* _ASSIGNMENT_: Please write every entry out again, exactly as it reads below.
*** PROVIDED MATERIAL Section Begins ***
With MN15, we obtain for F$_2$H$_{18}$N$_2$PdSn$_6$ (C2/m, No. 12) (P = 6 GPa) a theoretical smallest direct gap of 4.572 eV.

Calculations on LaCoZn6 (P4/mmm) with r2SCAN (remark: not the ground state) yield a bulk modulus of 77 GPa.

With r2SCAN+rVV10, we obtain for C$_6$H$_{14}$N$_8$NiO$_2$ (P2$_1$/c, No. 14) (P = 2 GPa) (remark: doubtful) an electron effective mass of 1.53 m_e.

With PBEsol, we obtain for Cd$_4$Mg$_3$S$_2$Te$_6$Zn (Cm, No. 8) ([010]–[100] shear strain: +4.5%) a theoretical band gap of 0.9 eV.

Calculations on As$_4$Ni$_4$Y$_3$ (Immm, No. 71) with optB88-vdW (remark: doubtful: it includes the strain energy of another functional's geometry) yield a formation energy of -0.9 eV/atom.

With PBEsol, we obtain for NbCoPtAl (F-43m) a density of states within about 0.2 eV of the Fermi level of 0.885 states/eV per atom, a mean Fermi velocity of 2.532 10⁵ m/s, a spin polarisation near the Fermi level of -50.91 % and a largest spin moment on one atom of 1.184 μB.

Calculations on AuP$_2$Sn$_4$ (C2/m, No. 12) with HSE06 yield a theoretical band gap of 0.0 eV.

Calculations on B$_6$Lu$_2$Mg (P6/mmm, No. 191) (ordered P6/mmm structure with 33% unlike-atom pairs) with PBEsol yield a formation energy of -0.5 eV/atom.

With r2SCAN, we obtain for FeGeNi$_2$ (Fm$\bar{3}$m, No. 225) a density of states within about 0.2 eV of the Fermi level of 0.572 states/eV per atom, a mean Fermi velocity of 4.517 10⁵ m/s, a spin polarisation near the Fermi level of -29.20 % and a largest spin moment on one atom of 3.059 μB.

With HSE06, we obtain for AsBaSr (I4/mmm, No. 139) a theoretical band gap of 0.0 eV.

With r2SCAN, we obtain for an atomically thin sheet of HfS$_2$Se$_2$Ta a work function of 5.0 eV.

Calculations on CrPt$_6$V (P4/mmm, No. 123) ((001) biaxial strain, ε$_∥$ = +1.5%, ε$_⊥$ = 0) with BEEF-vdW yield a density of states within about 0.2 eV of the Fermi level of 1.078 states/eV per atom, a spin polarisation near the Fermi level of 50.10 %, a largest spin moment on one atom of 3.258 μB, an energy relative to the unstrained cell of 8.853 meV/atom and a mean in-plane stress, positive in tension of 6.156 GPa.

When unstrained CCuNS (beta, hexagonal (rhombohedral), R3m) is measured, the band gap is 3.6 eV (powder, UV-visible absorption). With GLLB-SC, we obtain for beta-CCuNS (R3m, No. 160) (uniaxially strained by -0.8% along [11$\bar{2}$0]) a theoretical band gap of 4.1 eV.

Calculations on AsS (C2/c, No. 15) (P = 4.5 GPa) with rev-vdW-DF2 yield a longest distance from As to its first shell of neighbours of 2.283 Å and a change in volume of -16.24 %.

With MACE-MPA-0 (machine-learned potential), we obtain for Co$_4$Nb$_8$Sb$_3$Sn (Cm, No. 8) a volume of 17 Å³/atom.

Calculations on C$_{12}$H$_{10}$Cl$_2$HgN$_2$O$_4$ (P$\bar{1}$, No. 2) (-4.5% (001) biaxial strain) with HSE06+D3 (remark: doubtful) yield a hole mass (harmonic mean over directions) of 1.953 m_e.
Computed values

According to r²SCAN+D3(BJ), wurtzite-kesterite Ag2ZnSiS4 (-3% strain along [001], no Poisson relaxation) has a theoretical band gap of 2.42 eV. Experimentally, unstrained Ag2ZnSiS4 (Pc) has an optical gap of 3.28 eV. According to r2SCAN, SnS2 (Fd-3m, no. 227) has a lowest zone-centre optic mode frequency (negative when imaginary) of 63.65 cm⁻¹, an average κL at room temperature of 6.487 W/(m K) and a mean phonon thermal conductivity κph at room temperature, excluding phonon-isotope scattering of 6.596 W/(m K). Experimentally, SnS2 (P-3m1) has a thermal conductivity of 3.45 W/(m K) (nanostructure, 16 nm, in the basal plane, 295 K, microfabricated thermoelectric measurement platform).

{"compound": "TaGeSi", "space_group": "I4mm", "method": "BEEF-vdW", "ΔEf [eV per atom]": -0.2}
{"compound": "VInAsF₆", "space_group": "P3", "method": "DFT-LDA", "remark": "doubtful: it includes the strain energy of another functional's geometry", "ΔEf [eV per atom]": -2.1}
*** PROVIDED MATERIAL Section Ends ***
* _REPLY_:
With MN15, we obtain for F$_2$H$_{18}$N$_2$PdSn$_6$ (C2/m, No. 12) (P = 6 GPa) a theoretical smallest direct gap of 4.572 eV.

Calculations on LaCoZn6 (P4/mmm) with r2SCAN (remark: not the ground state) yield a bulk modulus of 77 GPa.

With r2SCAN+rVV10, we obtain for C$_6$H$_{14}$N$_8$NiO$_2$ (P2$_1$/c, No. 14) (P = 2 GPa) (remark: doubtful) an electron effective mass of 1.53 m_e.

With PBEsol, we obtain for Cd$_4$Mg$_3$S$_2$Te$_6$Zn (Cm, No. 8) ([010]–[100] shear strain: +4.5%) a theoretical band gap of 0.9 eV.

Calculations on As$_4$Ni$_4$Y$_3$ (Immm, No. 71) with optB88-vdW (remark: doubtful: it includes the strain energy of another functional's geometry) yield a formation energy of -0.9 eV/atom.

With PBEsol, we obtain for NbCoPtAl (F-43m) a density of states within about 0.2 eV of the Fermi level of 0.885 states/eV per atom, a mean Fermi velocity of 2.532 10⁵ m/s, a spin polarisation near the Fermi level of -50.91 % and a largest spin moment on one atom of 1.184 μB.

Calculations on AuP$_2$Sn$_4$ (C2/m, No. 12) with HSE06 yield a theoretical band gap of 0.0 eV.

Calculations on B$_6$Lu$_2$Mg (P6/mmm, No. 191) (ordered P6/mmm structure with 33% unlike-atom pairs) with PBEsol yield a formation energy of -0.5 eV/atom.

With r2SCAN, we obtain for FeGeNi$_2$ (Fm$\bar{3}$m, No. 225) a density of states within about 0.2 eV of the Fermi level of 0.572 states/eV per atom, a mean Fermi velocity of 4.517 10⁵ m/s, a spin polarisation near the Fermi level of -29.20 % and a largest spin moment on one atom of 3.059 μB.

With HSE06, we obtain for AsBaSr (I4/mmm, No. 139) a theoretical band gap of 0.0 eV.

With r2SCAN, we obtain for an atomically thin sheet of HfS$_2$Se$_2$Ta a work function of 5.0 eV.

Calculations on CrPt$_6$V (P4/mmm, No. 123) ((001) biaxial strain, ε$_∥$ = +1.5%, ε$_⊥$ = 0) with BEEF-vdW yield a density of states within about 0.2 eV of the Fermi level of 1.078 states/eV per atom, a spin polarisation near the Fermi level of 50.10 %, a largest spin moment on one atom of 3.258 μB, an energy relative to the unstrained cell of 8.853 meV/atom and a mean in-plane stress, positive in tension of 6.156 GPa.

When unstrained CCuNS (beta, hexagonal (rhombohedral), R3m) is measured, the band gap is 3.6 eV (powder, UV-visible absorption). With GLLB-SC, we obtain for beta-CCuNS (R3m, No. 160) (uniaxially strained by -0.8% along [11$\bar{2}$0]) a theoretical band gap of 4.1 eV.

Calculations on AsS (C2/c, No. 15) (P = 4.5 GPa) with rev-vdW-DF2 yield a longest distance from As to its first shell of neighbours of 2.283 Å and a change in volume of -16.24 %.

With MACE-MPA-0 (machine-learned potential), we obtain for Co$_4$Nb$_8$Sb$_3$Sn (Cm, No. 8) a volume of 17 Å³/atom.

Calculations on C$_{12}$H$_{10}$Cl$_2$HgN$_2$O$_4$ (P$\bar{1}$, No. 2) (-4.5% (001) biaxial strain) with HSE06+D3 (remark: doubtful) yield a hole mass (harmonic mean over directions) of 1.953 m_e.
Computed values

According to r²SCAN+D3(BJ), wurtzite-kesterite Ag2ZnSiS4 (-3% strain along [001], no Poisson relaxation) has a theoretical band gap of 2.42 eV. Experimentally, unstrained Ag2ZnSiS4 (Pc) has an optical gap of 3.28 eV. According to r2SCAN, SnS2 (Fd-3m, no. 227) has a lowest zone-centre optic mode frequency (negative when imaginary) of 63.65 cm⁻¹, an average κL at room temperature of 6.487 W/(m K) and a mean phonon thermal conductivity κph at room temperature, excluding phonon-isotope scattering of 6.596 W/(m K). Experimentally, SnS2 (P-3m1) has a thermal conductivity of 3.45 W/(m K) (nanostructure, 16 nm, in the basal plane, 295 K, microfabricated thermoelectric measurement platform).

{"compound": "TaGeSi", "space_group": "I4mm", "method": "BEEF-vdW", "ΔEf [eV per atom]": -0.2}
{"compound": "VInAsF₆", "space_group": "P3", "method": "DFT-LDA", "remark": "doubtful: it includes the strain energy of another functional's geometry", "ΔEf [eV per atom]": -2.1}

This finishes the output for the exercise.